Russian President Vladimir Putin isn't just destroying Ukraine, but two nations, condemning Russians to an isolation they didn't necessarily choose.
    Over the past couple of months while I've been reporting from Moscow, I've met many people who have been horrified, shocked and numbed by Putin's wanton aggression. Some of them believed him when he said he wouldn't invade Ukraine. Some even knew players in the Kremlin inner circle and thought they understood the President's red lines, but now that trust is blown and they fear he has no limits at all.
      What makes Putin's actions all the more galling is how he executed his plot in plain sight. Distracting with one hand, transfixing attention on diplomacy, even while insisting falsely that his massed troops were carrying out exercises on Ukraine's borders.

      Ordinary Muscovites didn't even flinch as he perpetrated this betrayal by marching the nation to war on a cocktail of carefully stewed grievances.

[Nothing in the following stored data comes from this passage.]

Relaxed structures: PdNiAuAg

In PdNiAuAg, every Au atom was replaced by Cu, Zn or Ga. Each began in the structure of PdNiAuAg, and the atoms and the lattice relaxed within its symmetry.

PdNiZnAg (Cm), held on the lattice of PdNiAuAg, relaxed in PBE:
{"group": "Cm", "cell": {"a": 9.379, "b": 2.833, "c": 4.787, "beta": 102.75}, "sites": [["Ag", "2a", 0.2458, 0, 0.7339], ["Ni", "2a", 0.4938, 0, 0.4976], ["Pd", "2a", 0.2538, 0.5, 0.2409], ["Zn", "2a", 0.0066, 0, 0.0277]]}

Lattice="8.1043 0 0 0 8.1043 0 0 0 25.1864" pbc="T T F"
Be 0 0 6.314
Be 4.052 0 6.314
Be 0 4.052 6.314
Be 4.052 4.052 6.314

      Putin spent years building a false narrative along with his empire. The wishes that he was denied, such as NATO withdrawing to 1997 lines or barring Ukraine from membership, was the West's fault, he claimed. But if Putin did believe Russia's security was threatened, and that the modern western world was pitted against him, the truth was that he never adjusted to the changing dynamics of the 21st century.